— Problem —
Sort through the material below and copy each line with "According".

— Data to use —
| Crystal | Symmetry | System | Method | PBEsol energy relative to the mixture of competing phases [meV per atom] |
|---|---|---|---|---|
| RbKSn4 | F-43m | compare: mixture | PBEsol against the same mixture | 19 |
| O4Ti3 | No. 139 | compare: mixture | PBEsol against the same mixture | 8 |
| HfZr3 | Pm-3m | compare: mixture | PBEsol against the same mixture | 70 |
| InZrS2 | R3m | compare: mixture | PBEsol against the same mixture | 30 |
| Heusler Ag2InLa | - | compare: mixture | PBEsol against the same mixture | 6 |
| B2Cu3LuO6 | No. 148 | compare: mixture | PBEsol against the same mixture | 175 |
| In3Sr | No. 194 | compare: mixture | PBEsol against the same mixture | 14 |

Calculated properties

When interstitial B in 4H-SiC [P63mc] (4H polytype, charge +1, atom: B with 3 C at 1.74 Å and 6 Si at 2.21 to 2.27 Å, part of the defect) is calculated with r2SCAN ΔSCF (remark: such values missed their lab check, which had only other elements), the B 1s core-level binding energy shift relative to substitutional B on the Si site in charge state -1 is 1.59 eV, the B 1s BE shift due to initial-state effects, relative to the B-on-Si defect at q = -1 is 1.84 eV and the final-state contribution to the B 1s core-level shift relative to B on the Si site in charge state -1 is -0.25 eV.

When SiMe3(NHSiMe3) adsorbed on hydroxylated monoclinic ZrO2(-111), with 4.5 bridging OH per nm² (0.75 intact molecules per nm²) is calculated with r2SCAN+rVV10 (remark: a bond of the surface opens), the shortest bond from adsorbate N to surface Zr is 2.55 Å, the shortest N-H···O hydrogen bond length, from adsorbate H to acceptor O is 1.91 Å, the largest Δd(Si-N) on adsorption is 0.069 Å, the largest Δd(N-H) on adsorption is 0.031 Å and the largest Δd(Si-C) on adsorption is 0.011 Å.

DFT results

Compound	Case	Method	Remark	Lower limit of the common logarithm of the Ru(0001)-to-SiO₂ uptake-rate ratio at 250 °C	Lower limit of the common logarithm of the Ru(0001)-to-SiO₂ uptake-rate ratio at 350 °C	Upper bound on log10 of the uptake-rate ratio, Ru(0001) to SiO₂, at 250 °C	Upper bound on log10 of the uptake-rate ratio, Ru(0001) to SiO₂, at 350 °C
bare Ru(0001) vs. a-SiO₂ (4.1 OH/nm²)	initial uptake of tricarbonyl(trimethylenemethane)ruthenium after the inhibitor 1,2,4-triazole (100 Pa; a layer with a one-molecule gap in each cell wherever it stays), precursor at 10 Pa	transition-state theory on r2SCAN+rVV10 (no better than guessing on published processes)	this method missed its lab check on sticking probabilities; first steps on ideal surfaces, not a film's selectivity; one patch of a glass that a learned potential made; the limits are for a further step that takes 1 s or no time; the reference surface relaxed to a lower form; the slab has a lower form; this approach missed its lab check on selectivity; uptake on Ru(0001) is rough	7.3	7.0	8.8	10.3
Simulation summary

At the r2SCAN meta-GGA level, NbPtAl (space group P-62m) shows a mean atomic volume of 16 Å³/atom.

According to MACE-MPA-0 (machine-learned potential), Ir2ZnAl (space group P4/mmm) has a mean atomic volume of 14 Å³/atom.

At the DFT (PBEsol) level, SmYCo (space group Immm) (remark: doubtful) shows a mean atomic volume of 24 Å³/atom.

According to PET-OMat-S (machine-learned potential), Ru8Ga (space group I4/mmm) has a mean atomic volume of 14 Å³/atom.

At the r2SCAN meta-GGA level, RuCuAl₄ (space group P4/mmm) (+0.75% biaxial strain parallel to (001)) shows a mean atomic volume of 16 Å³/atom.

At the DFT-LDA level, ZrRhAl5 (space group P4/mmm) shows a mean atomic volume of 16 Å³/atom.

At the r2SCAN+D3(BJ) level, Zr₃S₃Se₂Te (space group P3m1) (+0.8% biaxial strain parallel to (0001)) shows a mean atomic volume of 25 Å³/atom.

At the PET-OMat-S (machine-learned potential) level, MnFeHfGa₂ (space group I4̄m2) shows a mean atomic volume of 15 Å³/atom.

At the r2SCAN meta-GGA level, Cs₄RbCuSb₂ (space group R3̄m) (under uniaxial strain of -1% in the [11̄00] direction) shows a mean atomic volume of 44 Å³/atom.

According to HSE06 hybrid DFT, NaH₂PO₄ (space group Fdd2) has a mean atomic volume of 10 Å³/atom. When NaH2PO4 (P21/c) is measured, the volume is 11.51 Å³/atom (diffraction).

At the PET-OMat-S (machine-learned potential) level, RhSnTe (space group P2₁/c) (1 GPa) shows a mean atomic volume of 23 Å³/atom.

At the PET-MAD-S 1.6 (machine-learned potential) level, Rb₂TaBr₆ (space group Fm3̄m) shows a mean atomic volume of 33 Å³/atom.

— Answer below —
According to MACE-MPA-0 (machine-learned potential), Ir2ZnAl (space group P4/mmm) has a mean atomic volume of 14 Å³/atom.
According to PET-OMat-S (machine-learned potential), Ru8Ga (space group I4/mmm) has a mean atomic volume of 14 Å³/atom.
According to HSE06 hybrid DFT, NaH₂PO₄ (space group Fdd2) has a mean atomic volume of 10 Å³/atom. When NaH2PO4 (P21/c) is measured, the volume is 11.51 Å³/atom (diffraction).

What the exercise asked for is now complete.